Rules for commit types

The rules listed on this page are about the nature of the Git commit. These commits can be things like merge commits, or fixup and squash commits.

Contents

Diff­Changeset

Error rule
Version 0.9.0

If a repository uses changesets, it will give a hint to add a changeset file to the commit. If no changeset is needed for the commit, because it’s not a user facing change (like an internal refactor with no API changes), add the [skip changeset] tag to skip this rule and any CI checks.

If a repository does not use changesets, this rule is ignored. Lintje will automatically detect if a repository uses changesets by checking the presence of a .changeset or .changesets directory in the repository.

Diff­Presence

Error rule
Version 0.5.0

The commit is detected as having no file changes, it’s an empty commit. Avoid empty commits in the Git history. Empty commits can be left over after a rebase after all its changes have been applied already in another commit.

Add the intended files changes to the empty commit, or remove the commit from the Git history to fix this issue.

Merge­Commit

Error rule
Version 0.1.0

The commit is detected as a merge commit, which is a commit merging one branch into another. Prefer rebasing feature branches instead of merging base branches back into them. These commits don’t communicate anything meaningful other than when a person merged changes locally.

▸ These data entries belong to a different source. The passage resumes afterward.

Task: estimate the r2SCAN meta-GGA result for the recoil ejection of H from the surface of clean Si(100)-p(2×2) buckled-dimer surface after addition of 0.8 HF per nm² (T = 0 K, cell area A = 1.18 nm², outward recoil ⊥ surface, H bound to 1 surface Si, height −0.07 Å relative to the topmost atom) (remark: this method missed its lab check on differences between elements' cohesive energies).
Answer: E_removal (neutral H to infinite separation, unrelaxed) 3.47 eV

Q: What does DFT (PBEsol) give for TeO3 (R-3c)?
A: The cell volume per atom is 11.7 Å³ per atom.
When it is measured, the volume is 11.27 Å³/atom (diffraction).

Task: estimate the MACE-MPA-0 (machine-learned potential) result for AlB2-type TiB2 (P6/mmm).
Answer: cell volume per atom 8.5 Å³ per atom
Measurements on TiB2 (P6/mmm) find a volume of 8.55 Å³/atom (diffraction).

Calculated properties

We ran r2SCAN on a substitutional vanadium impurity at the Sn site in Ruddlesden–Popper Sn₂Ba₃O₇ (substituted fraction x = 1/4) and found that its substitutional energy is -2.30 eV. When S_O (site 1 of 7) in Fe₂PbP₄O₁₄ (P1̄, No. 2) (substituted fraction x = 1/28) is calculated with mBEEF (remark: not the ground state), the total spin moment m_s of the cell is 20 μB and the highest spin magnetic moment among all atomic sites is 4.246 μB. We ran r2SCAN+SOC on Ti_Al× in LaTiAlGe₂ (lanthanum titanium aluminum germanide) (I4̄m2, No. 119) (25-atom host supercell, chemical potentials taken from the elemental phases) (remark: doubtful: it includes the strain energy of another functional's geometry) and found that its defect formation energy is -0.49 eV. We ran PBEsol on intermetallic Mn₄Fe₃CoAl₄ (I4mm, No. 107) and found that its net magnetic moment μ is 0.59 μB/atom. When Al₅P₄Sb (100) (I4̄, No. 82) (8.8 Å thick) is calculated with rev-vdW-DF2, the electron affinity χ is 4.60 eV. We ran PET-OMat-S+D3(BJ) (machine-learned potential) on Cu_Sn× in a sheet of Cu₂SnBr₆ (copper tin bromide) (36-atom host supercell, chemical potentials taken from the elemental phases) and found that its defect formation energy is 2.23 eV. When L12 Fe₃Ge is calculated with optB86b-vdW, the density of states N(E) averaged over approximately E_F ± 0.4 eV is 0.957 states/eV per atom and the highest spin magnetic moment among all atomic sites is 2.187 μB. When it is measured, the ordered moment is 2.2 μB (for Fe, magnetization and Mossbauer spectroscopy). We ran HSE06 on the (311) surface of W (Pm-3n) (5.9 Å film) and found that its vacuum work function is 4.46 eV. Experiment gives W (bcc, Im-3m) a work function of 4.5 eV (single crystal, (311) face, probe-hole field emission microscopy). When Ag_Na in RbNaS (rubidium sodium sulfide) (P4/nmm, No. 129) (substituted fraction x = 1/8) is calculated with DD-PBE0, the computed maximum gap around the Fermi energy is 3.889 eV and the computed ε(lowest unoccupied) − ε(highest occupied) is 3.889 eV. When Br_I (next to 1 In, 3 K and 2 Na) in K₂NaInI₄ (potassium sodium indium iodide) (P2/m, No. 10) (doped with 12.5% bromine) is calculated with HSE06, the length of lattice vector a is 8.438 Å, the b-axis lattice constant is 4.905 Å, the c-axis length is 8.527 Å, the mean distance between the dopant and its 6 nearest neighbours is 3.371 Å and the volume change per atom is -1.988 %. We ran HSE06 on Cl_As in 2H-GaAs (substituted fraction x = 1/24) and found that its computed maximum gap around the Fermi energy is 1.133 eV and its computed ε(lowest unoccupied) − ε(highest occupied) is 0.000 eV. Experimentally, undoped GaAs (F-43m) has a band gap of 1.43 eV (bulk). We ran PBEsol+D3 on Sr substituting for K (9-fold site) in K2HZnSbS4 (P-1) (1 in 8) (remark: doubtful: it includes the strain energy of another functional's geometry) and found that its substitutional energy is -0.75 eV. When V_Au× (8-fold site) in intermetallic BaAu₄In₆ (P6̄m2, No. 187) (33-atom host supercell, chemical potentials taken from the elemental phases) is calculated with PBEsol (remark: doubtful), the defect formation energy is 0.96 eV. We ran r2SCAN on Sn₃Ge₈Si (P3m1, No. 156) and found that its length of lattice vector a is 4.149 Å and its c-axis length is 20.55 Å. When I_Se (next to 3 Cr and 1 Cu) in CuCr₄AlSe₈ (copper chromium aluminum selenide) (F4̄3m, No. 216) (doped with 12.5% iodine) is calculated with LDA (remark: doubtful: the moment doesn't fit the electron count, so bands are partly filled on this k-mesh), the computed ε(lowest unoccupied) − ε(highest occupied) is 0.000 eV. When the (11-20) surface of Mn2SnF6 (P-31m) (11.1 Å film) is calculated with HSE06, the highest spin magnetic moment among all atomic sites is 4.422 μB.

Currently only one scenario triggers this rule: when a remote branch is merged into a local branch.

# Merge commit merging a remote branch into a local branch
Merge branch 'develop' of github.com/org/repo into develop

When pulling local changes that would create a merge commit, rebase the local changes on the remote changes instead.

# Checkout the branch to pull updates for
git checkout feature-branch
# Rebase local changes on the remote's changes
git pull --rebase origin feature-branch

To avoid making these types of commits I recommend configuring a pull strategy in Git. Either use the pull.ff only or pull.rebase strategy.

# Block pulls that would create a merge commit
# With this config you'll need to pull rebase the remote changes
git config --global pull.ff only

# Automatically rebase local changes on remote changes when using git pull
git config --global pull.rebase true

This rule will also try to trigger on local merge commits in the future.

Notes about merge commits

Merge commits that merge local branches/tags into the repository’s branches do not fail under this rule, they are currently ignored, but may fail on this rule in the future.

Merge commits made when merging Pull and Merge requests will not fail on this rule, these commits are ignored entirely. These commits communicate when a Pull/Merge request was accepted and merged into the base branch. This includes commits made by GitHub’s “squash and merge” merge strategy.

Rebase­Commit

Error rule
Version 0.1.0

The commit is detected as a fixup, squash or amend commit. These commits communicate the intent to squash them into other commits during the next rebase using Git’s autosquash feature.

These commits should not be send in for review in Pull Requests, and they should not be merged into main branches. Please rebase the branch before pushing or merging the branch.